No matter how you choose to play the game, Telltale steers the narrative from one climactic event to the next in the exact same story arc every time. As many players have been quick to point out, it doesn’t matter whether you choose to save Carley or Doug because they’re both going to die anyway. Nor does it matter whether you steal supplies from the abandoned car in episode two, because others in your group will do so if you don’t. You are punished in the final episode for your worst actions either way, because at some point you will make a poor decision over the course of five episodes. Even if you, as a player, manage to keep a clean slate, your character still has that pesky history of murder to account for. No version of Lee is entirely innocent, and that fact is going to get you into trouble in the end, regardless of your intentions.
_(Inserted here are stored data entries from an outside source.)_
First-principles data

Ca2Mg5Si8O22(OH)2 (C2/m, #12) / r2SCAN+D4 / atomic volume: 10.9 Å^3/atom [experiment: volume 11.04 Å³/atom (diffraction)]
A15 Mo3Al / DFT (PBEsol) / formation energy from the elements: -0.24 eV atom⁻¹
rock-salt EuS / DFT (PBE) / local spin moment on Eu: 6.72 μ_B
orthorhombic LuFeO3 (Pnma) / DFT (LDA) / lattice parameter a: 5.410 angstrom / length of lattice vector b: 7.145 angstrom / unit cell dimension c: 4.923 angstrom [experiment: a = 5.215, b = 5.554, c = 7.564 Å (orthorhombic perovskite, Pbnm setting, powder XRD, on the paper's own axes)]
rhombohedral CrBr3 / r2SCAN+rVV10 (remark: with HSE06's ε∞) / highest zone-centre mode frequency (LO/TO splitting included): 314 cm^-1
BaV6O11 (P63/mmc, #194) / revPBE+D3 / net magnetization: 0.56 μ_B/atom
β-RuP4 (P-1) / SCAN / theoretical VBM–CBM gap: 1.45 eV [experiment: band gap 0.64 eV (h, triclinic, powder, 400 to 550 K, thermal gap, twice the resistivity activation energy, resistivity vs temperature)]
hcp Ho (P63/mmc, #194) / B3LYP / lattice parameter a: 3.632 angstrom / unit cell dimension c: 5.676 angstrom [experiment: a = 3.578, c = 5.618 Å (α, hP2, 298 K)]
Simulation summary

Calculations on an O atom (bonded to 1 In and 2 Zn at 1.90 to 2.01 Å) in amorphous InGaZnO4 of low density (4.75 g/cm³) (defect-free, quenched sample 2) with DFT-r2SCAN (remark: such values missed their lab check; a learned potential made the glass) yield a quadrupole coupling C_Q of ¹⁷O of 4.02 MHz and a field-gradient asymmetry η of 0.61.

First-principles data

formula	system	theory	remark	change from the bulk in the spacing between cation layers 1 and 2 (counted from the polarization's positive face) [%]	change from the bulk in the spacing between cation layers 2 and 3 (counted from the polarization's positive face) [%]	change from the bulk in the spacing between cation layers 3 and 4 (counted from the polarization's positive face) [%]	change from the bulk in the spacing between cation layers 4 and 5 (counted from the polarization's positive face) [%]	change from the bulk in the spacing between cation layers 5 and 6 (counted from the polarization's positive face) [%]	change from the bulk in the spacing between cation layers 6 and 7 (counted from the polarization's positive face) [%]
vacuum-separated HfO₂ (101) slab containing 8 cation planes and constructed from the non-centrosymmetric orthorhombic structure (space group Pca2_1)	P ∥ c, 3 H₂O(ads) per face and 1 H⁺ transferred (+ face → − face) per 36 Å² cell	r²SCAN+rVV10	not checked against measurements	-6.5	2.5	0.0	-0.4	0.0	0.4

Calculated properties

[r2SCAN] Zr at the coincidence interface of Cu(111) with N-terminated TiN(111), most stable site, one solute atom per 0.66 nm², matched at 4:3 surface cells, rotated by 30°, TiN strained by -2.4% and -2.4% (remark: an idealized interface, with no sites tried inside the TiN; the two sides sheared, so it depends on the coverage): smallest Zr-N spacing around the Zr solute = 2.09 Å, smallest Zr-Cu spacing around the Zr solute = 2.59 Å, q_Bader of the Zr solute = 1.94 e, Voronoi volume of the Zr solute = 11.6 Å3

Simulation summary

When C26H16Se2 (No. 13) is calculated with SevenNet-0+D3(BJ) (machine-learned potential) (remark: doubtful: it relaxed to a cell whose proportions differ from the given one's by over 8%), the average volume per atom is 10.5 A^3/atom.
When AlTi5 (No. 189) is calculated with revTPSS, the average volume per atom is 16.5 A^3/atom.
When GaIn3As4 (No. 139) (at 2 GPa) is calculated with GGA-PBEsol, the average volume per atom is 21.2 A^3/atom.
We ran GGA-PBEsol on Zn2SnCdTe4 (No. 42) and found that its average volume per atom is 33.3 A^3/atom.
We ran r²SCAN on SnTl4Se8 (No. 160) and found that its average volume per atom is 29.4 A^3/atom.
When Ga4CuPd3La2 (No. 115) (-2.4% uniaxial strain along [100]) is calculated with r²SCAN, the average volume per atom is 19.2 A^3/atom.
We ran HSE on Fe6BSi2 (No. 189) (+1.5% biaxial strain in the (0001) plane) and found that its average volume per atom is 11.2 A^3/atom.
We ran HSEsol+SOC on LaCaSe2 (No. 123) (-1.5% biaxial strain in the (001) plane) and found that its average volume per atom is 25.8 A^3/atom.
When Sn2In3Ag3Co4 (No. 160) is calculated with r²SCAN (remark: not the ground state; doubtful: the cell isn't fully relaxed), the average volume per atom is 19.1 A^3/atom.
Measurements on unstrained NbLiO3 (R-3) find a volume of 11.26 Å³/atom (diffraction). We ran r²SCAN on ilmenite-type NbLiO3 (No. 148) (+1.5% uniaxial strain along [1-100]) and found that its average volume per atom is 11.1 A^3/atom.
When RuTiBa4O8 (No. 65) (-0.5% uniaxial strain along [010]) is calculated with r²SCAN, the average volume per atom is 15.4 A^3/atom.
We ran PET-MAD-S 1.6 (machine-learned potential) on CdBeSe2 (No. 122) and found that its average volume per atom is 22.1 A^3/atom.
We ran SevenNet-l3i5 (machine-learned potential) on BiVLuO (No. 51) (remark: doubtful: it relaxed to a cell whose proportions differ from the given one's by over 8%) and found that its average volume per atom is 20.6 A^3/atom.
When Cd2Hg3S2Te3 (Imm2) (at 6 GPa) is calculated with GAM, the average volume per atom is 25.4 A^3/atom.
When AuCa2O2Cl (No. 166) (-1% biaxial strain in the (0001) plane) is calculated with rSCAN, the average volume per atom is 18.6 A^3/atom.
We ran HSE on OsRbCsO4 (No. 82) (I-4 order with 100% unlike pairs) and found that its average volume per atom is 27.8 A^3/atom.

Q: What does Boltzmann equation in the hybrid HSE06 give for V2SiO5 (#70) (temperature: 600) (remark: without scattering by spins)?
A: The κl,avg (HSE06, T = 600 K) is 7.6 W/m-K, the min. principal κL (600 K, BTE, HSE06) is 4.14 W/m-K and the HSE06 Boltzmann-transport lattice thermal conductivity anisotropy (highest/lowest direction) at 600 K is 2.31.

Task: estimate the Boltzmann equation in the hybrid HSE06 result for kyanite (Al2SiO5) (temperature: 600).
Answer: κl,avg (HSE06, T = 600 K) 10.2 W/m-K, min. principal κL (600 K, BTE, HSE06) 9.19 W/m-K, HSE06 Boltzmann-transport lattice thermal conductivity anisotropy (highest/lowest direction) at 600 K 1.28, average phonon broadening relative to mode frequency at 600 K from the BTE with the HSE06 hybrid functional 1.96 % and wave-like tunneling fraction of κL at 600 K from the Boltzmann transport equation with HSE06 14.79 %

Task: estimate the Boltzmann equation in the hybrid HSE06 result for Mg2Cr2VO2(PO4)3 (#1) (temperature: 600) (remark: without scattering by spins).
Answer: κl,avg (HSE06, T = 600 K) 2.6 W/m-K, min. principal κL (600 K, BTE, HSE06) 2.21 W/m-K and HSE06 Boltzmann-transport lattice thermal conductivity anisotropy (highest/lowest direction) at 600 K 1.29

Q: What does Boltzmann equation in the hybrid HSE06 give for Ba3Al2ThO8 (#4) (temperature: 600)?
A: The κl,avg (HSE06, T = 600 K) is 1.02 W/m-K, the min. principal κL (600 K, BTE, HSE06) is 0.91 W/m-K, the HSE06 Boltzmann-transport lattice thermal conductivity anisotropy (highest/lowest direction) at 600 K is 1.28, the average phonon broadening relative to mode frequency at 600 K from the BTE with the HSE06 hybrid functional is 7.95 % and the wave-like tunneling fraction of κL at 600 K from the Boltzmann transport equation with HSE06 is 55.55 %.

Calculated properties

With PBEsol, we obtain for Li3TlTeSe2 [P4/mmm, #123] (remark: doubtful: the cell and its end members may not have kept one structure) a ΔH_mix relative to Li3TlTe3 (Pm-3m) and Li3TlSe3 (Pm-3m) of 20.45 meV/atom.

| Formula | Space group | System | Theory | Remark | Substitution energy [eV] |
|---|---|---|---|---|---|
| Ca1 O7 Ti2 Zr1 | No. 5 | substitutional N on the O site (N_O) (site 3 of 4), sublattice concentration 1/21 | SevenNet-0+D3(BJ) (machine-learned potential) | - | 4.7 |
| Ag7 Pd2 | No. 189 | substitutional In on the Ag site (In_Ag) (13-fold site), sublattice concentration 1/21 | HSE06 | doubtful | -0.9 |
| Pd5 Ti3 | No. 123 | substitutional Li on the Ti site (Li_Ti) (next to 9 Pd and 5 Ti), sublattice concentration 1/12 | PBEsol | - | 0.7 |
| Fe13 Ge3 | No. 221 | substitutional Zn on the Ge site (Zn_Ge), sublattice concentration 1/6 | r2SCAN+rVV10 | - | 0.3 |
| anti-NiAs-type NbN | - | substitutional W on the Nb site (W_Nb), sublattice concentration 1/18 | HSE06 | doubtful: it includes the strain energy of another functional's geometry | 2.2 |
| bixbyite La2O3 | - | substitutional Pb on the La site (Pb_La) (site 1 of 2), sublattice concentration 1/16 | SevenNet-0 (machine-learned potential) | - | 6.5 |
| Cu4 In1 Mg1 | No. 216 | substitutional Al on the In site (Al_In), sublattice concentration 1/4 | PBEsol | - | -0.1 |
| Co2 Nb1 V1 | No. 123 | substitutional Ni on the Co site (Ni_Co), sublattice concentration 1/16 | PBEsol | - | 0.1 |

First-principles data

crystal	space group	theory	result
MoFeB2	Pnma	r2SCAN	largest local moment 1.98 μ_B; saturation magnetization 0.00 T; magnitude of the spin polarisation P at the Fermi energy 0.0 %; E(lowest non-FM order) − E(FM) -20 meV per magnetic atom
Li2In2SnSi	I-42d	HSE06	calculated VBM–CBM gap 0.4 eV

Computed values

When O2 on a monolayer of Re on Os(0001) at -4.25% strain, with oxygen at 3/4 ML is calculated with BEEF-vdW (Quantum ESPRESSO) (remark: may be unconverged), the work function prior to adsorption of O<sub>2</sub> is 6.60 eV.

Returning to the game’s opening statement, Telltale promises us that “[t]he story is tailored by how you play.” I find the wording here quite deliberate. The central narrative of the game doesn’t change, but that was never really insinuated. This isn’t a “choose-your-own-adventure” game. Like the comic and television series, The Walking Dead is about character. It’s a bleak world, and no one individual has enough power to really change anything about his or her situation; they can only make the best of it by looking out for the people they care about. Telltale manipulates the narrative development to bring all players to the same emotionally crippling conclusion; the more control they exercise over the gameplay, the more devastating the payoff for the player who has followed Lee and Clementine from beginning to end. There is no question that Telltale controls the narrative at every turn of events, but your personal relationship with Lee and Clementine is your own personal play-through, your own story.